Count Heinrich von Brühl (1700-63) was chancellor and confidant to Augustus III, King of Poland, and his proximity to the monarch, coupled with his political ambition, led to him becoming the de facto head of the Saxon court. Brühl owned a vast military and ceremonial collection of objects and vestments, as well as the largest collection of Meissen porcelain in the world. His gallery of paintings eclipsed even these other treasures, however, rivalling the royal collection itself.
The red wax seal in the upper left displays the Heineken coat-of-arms: Carl Heinrich von Heineke (1707-91) became the private secretary and librarian for Count Heinrich von Brühl in 1739, and from 1746 he was director of the Royal Collection of prints and drawings at Dresden, until Brühl's death in 1763. His seal here demonstrates that he assisted Brühl in the purchase of this work.
Brühl's estate was sold en bloc to Catherine the Great of Russia (1729-96) in 1768, negotiated by her agent Andre Belloselsky. The collection numbered over 600 paintings, many of which - including works by Rubens, Rembrandt, Poussin and Bellotto - are still held at the State Hermitage in St Petersburg. This picture would have hung in the Winter Palace as part of Catherine's collection, until her death in 1796.
The red wax seal in the lower left bears the Cyrillic monogram of Pavel Petrovich, Tsar Paul I (1754-1801), son of Catherine the Great. Its presence indicates that this was one of the paintings transferred to one of his estates, probably Gatgina Palace, situated 50 miles south-west of St Petersburg. During Paul I's reign, the Winter Palace ceased to be the private property of the Tsar, and acquired the status of a State Imperial Museum.
The painting is presumed to have moved back to the State Imperial Museum during the reign of Nikolai I Pavlovich (1796-1855), and the black stencil '3276' corresponds to the 1859 inventory of the collection at the Hermitage.
The black crayon 'Kam 1014' [kam = Каталог; catalogue], denotes the catalogue number assigned to the painting from 1885, which it held in the Hermitage inventories until it was sold in 1930.

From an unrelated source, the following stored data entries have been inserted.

ML estimates for materials that may not exist.

When Ag6Zr2HfSe3S6 (11-1) in No. 10 (from the bulk band edges) is calculated with ML-HSE06, the ionization potential (IP) is 5.79 eV. We ran ML-r2SCAN+rVV10 on Lu2BaS4 (100) in No. 62 (from the bulk band edges) and found that its ionization potential (IP) is 4.33 eV. When Al6Ca2SrC6 (0001) in No. 164 (from the bulk band edges) is calculated with ML-HSE06, the ionization potential (IP) is 2.15 eV. We ran ML-r²SCAN on the (010) surface of Cu2MnAsO6 in P1 (from the bulk band edges) and found that its ionization potential (IP) is 5.93 eV. We ran ML-HSE06 on the (011) surface of Lu4Al2O9 in P21/c (from the bulk band edges) and found that its ionization potential (IP) is 7.13 eV. We ran ML-HSE06 on RaBAsO5 (10-10) in No. 152 (from the bulk band edges) and found that its ionization potential (IP) is 8.01 eV. When RuSiTe (11-1) in No. 14 (from the bulk band edges) is calculated with ML-r²SCAN, the ionization potential (IP) is 4.91 eV. We ran ML-HSE06 on ScAs3S6 (0001) in No. 193 (from the bulk band edges) and found that its ionization potential (IP) is 6.19 eV. When the (112) surface of As2O2S in I4/mmm (from the bulk band edges) is calculated with ML-r²SCAN, the ionization potential (IP) is 5.24 eV. When Sr3Te2S (10-12) in No. 164 (from the bulk band edges) is calculated with ML-HSE06, the ionization potential (IP) is 4.71 eV. When CdW2SiTe2Se2 (001) in No. 5 (from the bulk band edges) is calculated with ML-r2SCAN+rVV10, the ionization potential (IP) is 4.87 eV. We ran ML-HSE06 on the (111) surface of AuInTe in Pnma (from the bulk band edges) and found that its ionization potential (IP) is 4.95 eV. We ran ML-r2SCAN+U on the (001) face of CuWO4 (copper tungstate) in No. 129 (from the bulk band edges) and found that its ionization potential (IP) is 7.77 eV. We ran ML-HSE06 on the (10-17) surface of AgScS2 in R-3m (from the bulk band edges) and found that its ionization potential (IP) is 6.15 eV. We ran ML-HSE06 on C30H40S2 (001) in No. 2 (from the bulk band edges) and found that its ionization potential (IP) is 4.67 eV. We ran ML-HSE06 on Ba2Mn6O21Te2 (20-1) in No. 12 (from the bulk band edges) and found that its ionization potential (IP) is 7.68 eV. We ran ML-r²SCAN on Al8Lu2Ba4O19 (11-1) in No. 5 (from the bulk band edges) and found that its ionization potential (IP) is 6.03 eV. When kesterite copper zinc germanium selenide (102) (from the bulk band edges) is calculated with ML-r2SCAN+rVV10, the ionization potential (IP) is 5.24 eV. When the (311) face of CdV2O6 (cadmium metavanadate) in No. 12 (from the bulk band edges) is calculated with ML-HSE06, the ionization potential (IP) is 8.51 eV. When double perovskite MgSnLa2O6 (100) (from the bulk band edges) is calculated with ML-r2SCAN+U, the ionization potential (IP) is 6.44 eV. We ran ML-HSE06 on Ba2P2S7 (011) in No. 62 (from the bulk band edges) and found that its ionization potential (IP) is 5.89 eV. We ran ML-HSE06 on ZrNaRbO3 (011) in No. 15 (from the bulk band edges) and found that its ionization potential (IP) is 5.03 eV. We ran ML-HSE06 on ordered In0.875Al0.125Sb (331) in No. 216 (from the bulk band edges) and found that its ionization potential (IP) is 4.78 eV. We ran ML-r²SCAN on Hf2Sr3O7 (001) in No. 68 (from the bulk band edges) and found that its ionization potential (IP) is 6.07 eV. When the (10-17) surface of SiSe2 in R-3m (from the bulk band edges) is calculated with ML-r2SCAN+rVV10, the ionization potential (IP) is 5.98 eV. We ran ML-HSE06 on the (131) surface of CsGa2RuO6 in Cmcm (from the bulk band edges) and found that its ionization potential (IP) is 6.84 eV. We ran ML-HSE06 on the (101) face of Ca(OH)Br (calcium hydroxide bromide) in No. 62 (from the bulk band edges) and found that its ionization potential (IP) is 7.64 eV. When CdZn5S6 (131) in No. 12 (from the bulk band edges) is calculated with ML-HSE06, the ionization potential (IP) is 6.09 eV. When Sn2SrS5 (010) in No. 56 (from the bulk band edges) is calculated with ML-r2SCAN+rVV10, the ionization potential (IP) is 5.79 eV. We ran ML-r2SCAN+rVV10 on SnSrSe2 (001) in No. 129 (from the bulk band edges) and found that its ionization potential (IP) is 4.21 eV. We ran ML-HSE06 on In5Ba2As5 (201) in No. 62 (from the bulk band edges) and found that its ionization potential (IP) is 3.73 eV. We ran ML-HSE06 on the (011) surface of Ca(H2TeO4)2(HTeO4)2 in P-1 (from the bulk band edges) and found that its ionization potential (IP) is 8.44 eV.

{"formula": "cesium strontium bromide (Cs₃Sr₂Br₇)", "sg": "I4/mmm, tetragonal", "xc": "ML-r2SCAN and r2SCAN+rVV10", "static k value": 7.7}
{"formula": "zinc hafnium phosphide (ZnHf₅P₈)", "sg": "F-43m, cubic", "xc": "ML-r2SCAN+rVV10", "plasma energy [eV]": 2.42}
{"formula": "vanadium tin oxide (V₂Sn₃O₈)", "sg": "P6₃mc, hexagonal", "case": "(10-12) slab", "xc": "ML-r2SCAN+U", "E_vac − E_VBM [eV]": 5.60}
{"formula": "intermetallic Fe₄Co₈Ga₃Sn", "sg": "R-3m, rhombohedral", "xc": "ML-r2SCAN meta-GGA", "shear modulus [GPa]": 101}
{"formula": "beryllium difluoride", "sg": "Ibam, orthorhombic", "case": "vacant F site (Va_F)", "xc": "ML-DD-RSH-CAM", "remark": "further charges may be stable", "trap level E_t − E_v (0/-) [eV]": 9.34}
{"formula": "Co₂H₁₉C₃Se₂N₅", "sg": "P-1, triclinic", "xc": "ML-r2SCAN+rVV10", "effective hole mass [m0]": 9.9}
{"formula": "HfOS", "sg": "P213", "case": "Hf vacancy, in the growth that favours it most", "xc": "ML-r2SCAN with HSE06 band edges", "remark": "further charges may be stable", "energy of defect formation with the Fermi level at the gap centre [eV]": 4.18}
{"formula": "film of MgCl₂(0001) on AgInSe₂(101)", "xc": "ML-r2SCAN+rVV10", "remark": "this method failed a lab check", "work per unit area to separate the interface into two free surfaces [J/m2]": 0.13}
{"formula": "manganese aluminum germanide (Mn₄AlGe)", "sg": "Amm2, orthorhombic", "xc": "ML-r2SCAN meta-GGA", "bulk modulus K [GPa]": 87}
{"formula": "TiIr on an amorphous Al₂O₃ substrate, with 2 O/nm² at the interface", "xc": "ML-r2SCAN meta-GGA", "remark": "a learned potential made the glass", "work of separation with slabs frozen at the interface geometry [J/m2]": 3.03}
{"formula": "K4ScRhC2O9", "sg": "Pna21", "xc": "ML-HSE06 hybrid DFT", "high-frequency dielectric constant ε_∞": 2.85}
{"formula": "amorphous B-Ti-Ge-Zr-O (cation ratio B:Ti:Ge:Zr = 33:27:24:16)", "xc": "ML-r2SCAN meta-GGA", "remark": "a learned potential made the glass", "zero-frequency dielectric constant": 11.0}
{"formula": "potassium magnesium iridium chloride (KMgIrCl₆)", "sg": "P-31c, trigonal", "xc": "ML-r2SCAN+rVV10", "effective hole mass [m0]": 7.9}
{"formula": "2L-MnSiSe₃", "xc": "ML-r2SCAN+rVV10", "remark": "this method failed a lab check", "energy per unit area required to separate the layers [J/m2]": 0.262}
{"formula": "intermetallic CaY₄Ga₅", "sg": "P4/mmm, tetragonal", "xc": "ML-r2SCAN meta-GGA", "bulk modulus K [GPa]": 62}
{"formula": "Li5Gd3CoH9O13", "sg": "I4/mmm", "xc": "ML-r2SCAN+U", "remark": "without LO-TO splitting", "highest Γ-point phonon frequency [cm⁻¹]": 3677}
{"formula": "C15H14N2O4", "sg": "P3", "xc": "ML-r2SCAN+rVV10", "formation energy [eV/atom]": -0.20}
{"formula": "MgB₉N", "sg": "R-3m, rhombohedral", "case": "(10-11) slab, from the bulk band edges", "xc": "ML-r2SCAN meta-GGA", "E_vac − E_VBM [eV]": 5.08}
{"formula": "intermetallic Nb₇Mo₅", "sg": "P4/mmm, tetragonal", "xc": "ML-r2SCAN meta-GGA", "bulk modulus K [GPa]": 215}
{"formula": "NaLa₄Mn₅SbSe₁₃", "sg": "C2, monoclinic", "case": "(910) slab", "xc": "ML-r2SCAN+rVV10", "surface formation energy [J/m2]": 0.67}
{"formula": "magnesium gold phosphide (MgAu₂P)", "sg": "R3m, rhombohedral", "xc": "ML-r2SCAN, quasi-harmonic to first order", "r2SCAN-calculated average linear thermal expansivity at T = 300 K [10⁻⁶/K]": 17.1}
{"formula": "HgSn2As2", "sg": "R-3m", "case": "(10-17) surface", "xc": "ML-r2SCAN meta-GGA", "WF [eV]": 4.41}
{"formula": "Im-3m Ta(110) on R-3m KLaTe2(10-14)", "xc": "ML-r2SCAN+rVV10 with HSE06 band edges", "remark": "this method failed a lab check", "electron injection barrier [eV]": 0.28}
{"formula": "AgNbO3/YAlO3 on NaNb0.75Sb0.25O3(001)", "xc": "an ML model of a dielectric-dependent hybrid + SOC", "remark": "this method failed a lab check", "conduction band offset (second layer relative to the first layer) [eV]": 3.73}
{"formula": "cobalt aluminum germanide (CoAl₆Ge₂)", "sg": "P-62m, hexagonal", "case": "(10-10) slab", "xc": "ML-r2SCAN meta-GGA", "adsorption energy of CO calculated with the r²SCAN functional [eV]": -0.83}
{"formula": "cerium bismuth indium oxide (Ce₂BiInO₇)", "sg": "Imma, orthorhombic", "case": "300 K", "xc": "ML-r2SCAN meta-GGA", "isotopically pure κ_ph [W/mK]": 2.80}
{"formula": "amorphous Si-Al-Zr-O (cation ratio Si:Al:Zr = 54:32:14)", "xc": "ML-r2SCAN+rVV10", "remark": "a learned potential made the glass", "density [g/cc]": 2.86}
{"formula": "TiAs2O7", "sg": "C2/c", "case": "Al on Ti's site", "xc": "ML-DD-RSH-CAM", "remark": "further charges may be stable", "trap level E_t − E_v (0/-) [eV]": 2.08}
{"formula": "Ba₂Sr₄As₃N", "sg": "C2/c, monoclinic", "xc": "ML-r2SCAN and r2SCAN+rVV10", "static k value": 24.1}
{"formula": "PdTi on an amorphous Al₂O₃ substrate", "xc": "ML-r2SCAN meta-GGA", "remark": "a learned potential made the glass; this method failed a lab check", "effective work function of the metal on the dielectric [eV]": 4.01}
{"formula": "V3In8Pt3Rh9W", "sg": "P4/nmm", "xc": "ML-r2SCAN meta-GGA", "formation energy [eV/atom]": -0.43}
{"formula": "intermetallic Hf₂Na₂CuAu", "sg": "P4/mmm, tetragonal", "xc": "ML-r2SCAN meta-GGA", "bulk modulus K [GPa]": 48.7}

This painting was one of 59 sold by the Hermitage in 1930, following a decision taken by the Soviet government in 1928, which saw the sale of paintings and drawings intended to supplement the finances of the USSR, largely between 1930 and 1932. The customs stamp faintly visible on the reverse of the painting is from the Bundesdenkmalamt-Wien, indicating that the painting was cleared for export from Austria between 1923 and 1934.